The Indian Army on Thursday handed over the body of a seven-year-old boy to Pakistan after it was recovered from the Burzil Nala close to the Line of Control near Achoora village in North Kashmir.
The boy was identified as Aabid Ahmad Sheikh from Minimarg Astoor village in Pakistan-occupied Kashmir’s Gilgit-Baltistan. He was missing since Monday and is reported to have slipped into Burzil Nala. On Tuesday, some residents of Achoora spotted the body floating down the Kishanganga river, The Indian Express reported.
“As soon we came to know about it, we approached the Army and asked them to take up the matter with their counterparts across the border,” Bandipora Deputy Commissioner Shabhaz Mirza told The Indian Express. As the area had no mortuary, they arranged ice-packs carved from the mountains to prevent the body from decomposing, Station House Officer Tariq Ahmed said.

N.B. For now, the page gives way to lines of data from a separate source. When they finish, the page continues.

DFT results

r²SCAN+D3(BJ)-ATM predicts that oxygen at the nitrogen position (O$_\text{N}$) (site 2 of 4) in CN$_4$NbW$_4$ (P3m1) (1 in 16) has a substitution energy of -0.6 eV.
rVV10 predicts that Cl substituting for Se (next to 2 Ta and 1 W) in TaWS3Se (P1) (1 in 4) has a substitution energy of -1.0 eV.
HSE06 hybrid DFT gives bromine at the fluorine position (Br$_\text{F}$) in cubic F$_3$Sc (1 in 24) a substitution energy of 3.9 eV.
HSE06 hybrid DFT gives Nb substituting for Ag in hcp Ag (P63/mmc) (1 in 36) a substitution energy of 2.4 eV.
optPBE-vdW gives bromine at the sulfur position (Br$_\text{S}$) in a sheet of S$_2$Ta (1 in 24) (remark: doubtful: it includes the strain energy of another functional's geometry) a substitution energy of -0.2 eV.
r2SCAN meta-GGA predicts that lead at the arsenic position (Pb$_\text{As}$) in AsBaGaRh$_2$ (I4mm) (1 in 5) has a substitution energy of 1.7 eV.
HSE06 hybrid DFT predicts that magnesium at the titanium position (Mg$_\text{Ti}$) in ordered Zr$_{0.5}$Ti$_{0.5}$Fe (P4/mmm) (1 in 8) (remark: doubtful) has a substitution energy of 1.4 eV.
HSE06 hybrid DFT gives silver at the copper position (Ag$_\text{Cu}$) in ordered Rb$_{0.5}$K$_{1.5}$CuAs (Pm) (1 in 8) (remark: doubtful: it includes the strain energy of another functional's geometry) a substitution energy of 0.0 eV.
DFT (PBEsol) gives bismuth at the arsenic position (Bi$_\text{As}$) (site 2 of 3) in As$_7$Ga$_6$In (R3) (1 in 14) a substitution energy of 1.1 eV.
r²SCAN+SOC predicts that tin at the bismuth position (Sn$_\text{Bi}$) in BiNb$_5$ (C2/m) (1 in 4) (remark: doubtful: it includes the strain energy of another functional's geometry) has a substitution energy of -1.0 eV.
r2SCAN meta-GGA gives cobalt at the nickel position (Co$_\text{Ni}$) in NiO$_2$Rb$_3$ (P4$_2$/mnm) (1 in 4) a substitution energy of -0.3 eV.
optB88-vdW predicts that sulfur at the nitrogen position (S$_\text{N}$) in Ga$_2$NTi$_3$ (P4$_1$32) (1 in 4) (remark: doubtful: it includes the strain energy of another functional's geometry) has a substitution energy of 1.2 eV.
SevenNet-l3i5+D3(BJ) (machine-learned potential) gives gallium at the mercury position (Ga$_\text{Hg}$) (5-fold site) in HgO$_3$Te (P-1) (1 in 8) a substitution energy of -3.2 eV.
PET-OMat-S (machine-learned potential) predicts that hafnium at the yttrium position (Hf$_\text{Y}$) in LaMg$_4$Y (F-43m) (1 in 8) has a substitution energy of 1.3 eV.
mBEEF gives aluminum at the tin position (Al$_\text{Sn}$) in BiRbSn (P6$_3$mc) (1 in 8) (remark: doubtful: it includes the strain energy of another functional's geometry) a substitution energy of 0.8 eV.
SCAN+rVV10 gives tin at the hafnium position (Sn$_\text{Hf}$) in C$_2$Hf$_2$N$_3$Ti$_3$ (R-3m) (1 in 8) (remark: doubtful: it includes the strain energy of another functional's geometry) a substitution energy of 6.6 eV.
DFT-LDA predicts that gold at the palladium position (Au$_\text{Pd}$) in PdSn$_5$ (Fmmm) (1 in 4) (remark: doubtful: it includes the strain energy of another functional's geometry) has a substitution energy of 0.8 eV.
DFT-LDA gives palladium at the silicon position (Pd$_\text{Si}$) in zircon-type O$_4$SiZr (1 in 6) (remark: doubtful: it includes the strain energy of another functional's geometry) a substitution energy of 11.1 eV.
DFT (PBEsol) predicts that antimony at the germanium position (Sb$_\text{Ge}$) (site 1 of 3) in ordered Si$_{0.5}$Ge$_{0.5}$ (P3m1) (1 in 12) has a substitution energy of 0.9 eV.
BLYP predicts that hafnium at the tungsten position (Hf$_\text{W}$) in Mn$_4$RuW (F-43m) (1 in 4) (remark: doubtful: it includes the strain energy of another functional's geometry) has a substitution energy of -0.6 eV.
r2SCAN meta-GGA gives gadolinium at the titanium position (Gd$_\text{Ti}$) in anatase O$_2$Ti (I4$_1$/amd) (1 in 10) a substitution energy of 2.8 eV.
r2SCAN meta-GGA predicts that arsenic at the tellurium position (As$_\text{Te}$) (site 2 of 2) in Cd$_7$S$_2$Se$_3$Te$_2$ (Cm) (1 in 6) has a substitution energy of 1.3 eV.
MACE-MPA-0 (machine-learned potential) predicts that iridium at the vanadium position (Ir$_\text{V}$) in a sheet of PdTe$_6$V$_2$ (1 in 6) has a substitution energy of 0.3 eV.
r2SCAN meta-GGA predicts that chlorine at the selenium position (Cl$_\text{Se}$) in ordered MgSe$_{0.5}$Te$_{0.5}$ (R3m) (1 in 16) has a substitution energy of 1.5 eV.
First-principles data

MACE-MPA-0 (machine-learned potential) predicts that a (112̄0) slab of BaNa₂S₂ (P3̄m1) (9.1 Å thick film) has a γ_surf of 0.50 J m⁻².
GGA-PBEsol gives a neutral Sn vacancy in Zn2Sn3O8 (P63mc) (26-atom cell) a total spin magnetic moment of the cell of 4 μ_B and a maximum atom-resolved spin moment of 0.640 μ_B.
GGA-PBEsol predicts that Ta substituting for Zr (site 2 of 2) in Zr2GeSiO8 (I-4) (1 in 4) (remark: doubtful: it includes the strain energy of another functional's geometry) has an energy of substitution of 3.43 eV.
DFT-LDA gives a (010) slab of GeN₄Si₂ (P2₁/m) (7.4 Å thick film) a valence band maximum below the vacuum level of 6.07 eV.
GGA-PBE gives Hf2SiGeO8 (Cm) a cell volume per atom of 26.5 Å3/atom.
PET-OMat-S (machine-learned potential) predicts that a (010) slab of AuLa₂Pt (Amm2) (5.9 Å thick film) has a γ_surf of 0.86 J m⁻².
DFT-LDA gives a neutral missing ruthenium atom in C15 LaRu₂ (simulation box of 24 atoms) an electronic density of states near the Fermi level (within about 0.4 eV) of 1.316 states/eV per atom.
HSE06@PBE predicts that the (100) surface of HfO2 (P42/nmc) (5.3 Å film) has a valence band maximum below the vacuum level of 5.75 eV.
LAK gives a (112̄0) slab of Al₂PSb (R3m) (8.3 Å thick film) a valence band maximum below the vacuum level of 5.33 eV.
HSE06@PBE gives an atomically thin sheet of MoTe₄W (Pmma) (N = 3 layers) a calculated band gap Eg of 1.30 eV.
GGA-PBEsol predicts that CaSc2ZrO6 (P21/c) has a cell volume per atom of 12.6 Å3/atom.
GGA-PBE gives GeSiTi (C2/c) a unit-cell parameter a of 4.933 angstrom, a b-axis lattice constant of 8.467 angstrom, a lattice parameter c of 4.995 angstrom, a density of 5.431 g/cc, a mean NN distance of 2.588 angstrom and a β (conventional cell) of 119.4 degrees.
GGA-PBE gives a (100) slab of Al₂GaPtRu₂ (Cmmm) (10.6 Å thick film) a total DOS at the Fermi energy of 0.428 states/eV per atom.
GGA-PBEsol predicts that NiAl5 (P2/m) has an electronic density of states near the Fermi level (within about 0.4 eV) of 0.372 states/eV per atom.
GGA-PBE predicts that CuInO₂ (P3m1) has a unit-cell parameter a of 3.477 angstrom, a lattice parameter c of 5.496 angstrom, a density of 6.072 g/cc, a mean NN distance of 2.086 angstrom and a minimum distance between any two atoms of 2.035 angstrom.
GGA-PBEsol predicts that Se substituting for Sb in zinc-blende GaSb (F-43m) (1 in 16) has a unit-cell parameter a of 6.112 angstrom, an average distance from the impurity site to the 4 nearest atoms of 2.606 angstrom and a relative change in volume per atom of -0.020 %.
GGA-PBE gives the (110) surface of Pt2Pd3 (Immm) (9.1 Å film) a mean NN distance of 2.752 angstrom, a film thickness (nucleus to nucleus) of 6.945 angstrom and a minimum distance between any two atoms of 2.720 angstrom.
DFT-LDA gives a (111) slab of cubic F₂Pb (6.9 Å thick film) (remark: doubtful: it includes the strain energy of another functional's geometry) a γ_surf of 0.30 J m⁻².
GGA-PBE predicts that GeInO₇ScSi (P1) has a cell volume per atom of 12.6 Å3/atom.
optB88-vdW predicts that C₅Nb₃W₃ (Cm) has an E_f of -0.33 eV per atom.
SCC-DFTB (tight binding) predicts that hcp Ag (P6₃/mmc) has an electronic density of states near the Fermi level (within about 0.2 eV) of 0.351 states/eV per atom and an avg. Fermi velocity vF of 11.26 10⁵ m/s.
GGA-PBEsol gives Co₄Nb₄Pb₃Sn (P4̄3m) a K0 of 164 GPa.
optB88-vdW gives the (100) surface of Ni2GeSi (Pmn21) (8.5 Å film) a calculated band gap Eg of 0.00 eV.
GGA-PBE predicts that the (111) surface of Al (Fm-3m) (4.7 Å film) has a mean NN distance of 2.853 angstrom, a film thickness (nucleus to nucleus) of 2.395 angstrom and a minimum distance between any two atoms of 2.853 angstrom.
AM05 gives iron on the nickel site in NiSi₂Ti (Pmmm) (1/8 substitution) (remark: doubtful: it includes the strain energy of another functional's geometry) an energy of substitution of 0.39 eV.
PET-OMat-S (machine-learned potential) predicts that the (110) surface of WMo (Cmme) (7.7 Å film) has a γ_surf of 3.22 J m⁻².
GGA-PBE predicts that an atomically thin sheet of NbS₂Te₂W (remark: doubtful) has an electronic density of states near the Fermi level (within about 0.4 eV) of 0.491 states/eV per atom.
MACE-MPA-0 (machine-learned potential) gives Ca₂HfO₆Sn (I4/m) a cell volume per atom of 13.1 Å3/atom.
DFT-LDA gives the (001) surface of MoPt (Pmma) (14.7 Å film) an electronic density of states near the Fermi level (within about 0.2 eV) of 0.789 states/eV per atom.
DFT-LDA predicts that a neutral Te vacancy in a sheet of MoTe2 (36-atom cell) has a calculated widest band gap in the vicinity of the Fermi level of 0.855 eV and a calculated E_gap (HOMO-LUMO) of 0.855 eV.
GGA-PBE gives BaCd3O4 (Pm-3m) a density of 6.954 g/cc, a mean NN distance of 2.524 angstrom, a unit-cell parameter a of 5.048 angstrom, a mean bond length at the Ba site for 6-fold coordination of 2.524 angstrom and a mean bond length at the Cd site for 6-fold coordination of 2.524 angstrom.
GGA-PBEsol predicts that CdP₄ (P2₁/c) has an E_f of -0.08 eV per atom.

“In accordance to Indian Army ethos, as a humanitarian gesture, Indian Army established contact with Pakistan Army on hot line and also convinced the civil administration to facilitate handing over of the dead body at the earliest,” the Army wrote on Facebook. “The local religious head and village elders were taken into confidence to support the noble gesture of handing over the dead body to the family of the deceased young boy at the earliest.”
Contrary to established protocols, which require the two parties to meet at established meeting points, the Army offered to hand over the child’s body to Pakistan at Gurez itself. General Officer Commanding of the Srinagar-based 15 Corps, Lieutenant General KJS Dhillon said: “This time, instead of returning it through official exchange points like Teetwal, we did so in the same area so that the mortal remains do not get decomposed…it was a humanitarian gesture.”
“I am seeing such an exchange for the first time in my life,” said Nazir Ahmad Gurezi, a former MLA from Gurez.